Furthermore, there are a lot of spaces where there shouldn't be and missing spaces where there should be, e.g.:
- line 24: "technology[1–4] , 3D"
- line 26: "entertainment. [5–8]3D"
- line 31: "by [9] , the"
Check the entire manuscript for such errors.
Author Response
Comments 1: Discussion and Conclusion sections are weakly written and should be enriched.
Response 1: Response: Thanks for your comments. We have divided the Discussion chapter into two subsections and added additional content to expand it.
Comments 2: Some table with advantages and disadvantages of the proposed would be welcome.
Response 2: Response: Thanks for your comments. To illustrate the advantages and disadvantages of this method, we added Table 5 in the Discussion, along with explanatory text.
Comments 3: You haven't mention reference for NeuMan in line 248.
Response 3: Response: Thanks for your comments. We have added the relevant references and the description of the dataset behind this sentence.

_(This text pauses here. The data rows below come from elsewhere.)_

Relaxed surfaces of TlSe13GeCu3In6 (R3)

Miller indices refer to the conventional cell with roughly a = 10.7 Å, c = 19.5 Å. A slab's termination, or an adsorbate's site, needn't be the most stable one. Unless it was free, the lattice is the bulk crystal's, which may come from another functional.

A (01-12) slab (6 Cu, 2 Ge, 12 In, 26 Se and 2 Tl atoms), relaxed in r2SCAN+rVV10 with the first 16 atoms held:
48
Lattice="8.9293 0 0 0 10.6502 0 0 0 27.58" pbc="T T F"
Cu 0.937 9.922 11.994
Se 8.826 7.722 12.338
Se 4.576 2.459 12.351
In 6.355 0.599 12.755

Comments 4: Table 2: Anim-NeRF seems better than the proposed. You haven't addressed this issue.
Response 4: Response: Thanks for your comments. On the Female-3-casual, Anim-NeRF has a slight lead (0.0006), but the processing speed of our method is several times that of this one. Compared with 180 seconds per frame of animi-nerf, which requires test time and pose optimization, the inference time (5 seconds per frame, pose freeze) of IHM is significantly lower. Relevant descriptions have been added in the sub-chapter Model Evaluation Metrics of Results.
Comments 5: Why would training time play vital role to choose the proposed when the results are not better?
Response 5: Thanks for your comments. Specifically targeting a niche scenario for lightweight AR/VR applications – namely, generating a drivable avatar within 10 minutes from a mere 30-second mobile selfie video – our IHM model prioritizes user experience through significant speedup. The achieved 36× acceleration ratio, which drastically reduces user waiting time, holds greater product value in this context than a marginal 0.1% improvement in SSIM (a common image quality metric). We also added a brief description of this content in the penultimate paragraph of the Introduction.
Comments 6: Can you point to some niche where it is better to use the proposed vs Anim-NeRF?
Response 6: Thanks for your comments. IHM has the advantage of being fast and efficient. The following are two scenarios as examples:
Example 1: Real-time Live Streaming. "Sports Stream (Fast Martial Arts + Single Cam): IHM renders at 5 s/frame, enabling real-time virtual avatar deployment. Anim-NeRF requires 180 s/frame, making live deployment impractical."
Example 2: Mobile Social AR Onboarding. "Mobile Social AR (30s Selfie): IHM reconstructs an animatable model in <10 min. Anim-NeRF needs >3h on a desktop GPU, losing critical social timeliness."
Round 2
Reviewer 1 Report
Comments and Suggestions for AuthorsThe authors have addressed the concerns of the reviewers, I have no more questions.
Reviewer 2 Report
Comments and Suggestions for AuthorsThanks for the efforts and improvement made by the authors.
Reviewer 4 Report
Comments and Suggestions for AuthorsI hope that my comments resulted in better manuscript.